Overall Impression — 10
Overall, if you're in the market for a versatile and powerful tube amp that can get naturally fat tone and amazing cleans, the Lone Star is definitely one of the best options out there. The only territory that this amp can't get into is a real bright, easily broken up hot-rodded Marshall sound, and perhaps certain kinds of high-gain metal sounds. As a guitarist of about 13 years, it's the best amp I've ever owned.
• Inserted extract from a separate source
Compound; Symmetry; System; Theory; Lowest optical phonon at the zone centre (negative if imaginary) [cm⁻¹]
ordered Mg0.75Zn0.25S; Pm-3m; -2.25% biaxial strain in the (001) plane; PET-OMAD-S+D3(BJ) (machine-learned potential); 42.50
GeAsO3; Fm-3m; -; SevenNet-l3i5 (machine-learned potential); -279.8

Reliability & Durability — 10
The only technical issue I had with the amp is that the pedal that comes with it had the Boost switch mess up on me, so that it wouldn't disengage the boost. I called up guitar center and they had Mesa send me a new one, since I had a warranty. I recieved the new pedal within a few weeks and it works fine. Otherwise, there have been no issues of reliability with this amp so far. I haven't even had a reason to replace the tubes yet.
Features — 10
The version of the Lone Star that I have is the Lone Star Classic 2x12 Combo, which I got about a year ago (2010). It took a little bit of time to get familiar with manuevering the controls, but it is a simple enough set up. The amp is definitely versatile enough to cover most styles of music, perhaps with the exception of some metal. I use it for jazz, fusion, rock and blues, with a dash of country. The Lone Star Classic features 4x6L6 power tubes, 5x12AX7 preamp tubes, and a 1x5U4 rectifier tube. It has two channels, with each channel featuring a switch to select between 10, 50 and 100 watts, and each with a Gain, Treble, Mid, Bass, Presence, and Master Knob. The 2nd channel also has a voicing switch for normal/thick/thicker, and you can kick in an extra gain stage with a Drive knob for higher gain sounds. On the back there is an FX Loop and a Reverb knob for each channel with a bright/warm switch. I've mainly been using the Lone Star as an at-home practise amp and a recording amp, but if I had some gigs I would also use it for live situations. It is plenty loud, especially with the channels set to 100 watts. I can't imagine anyone needing to turn the master volume up far past halfway in most live situations.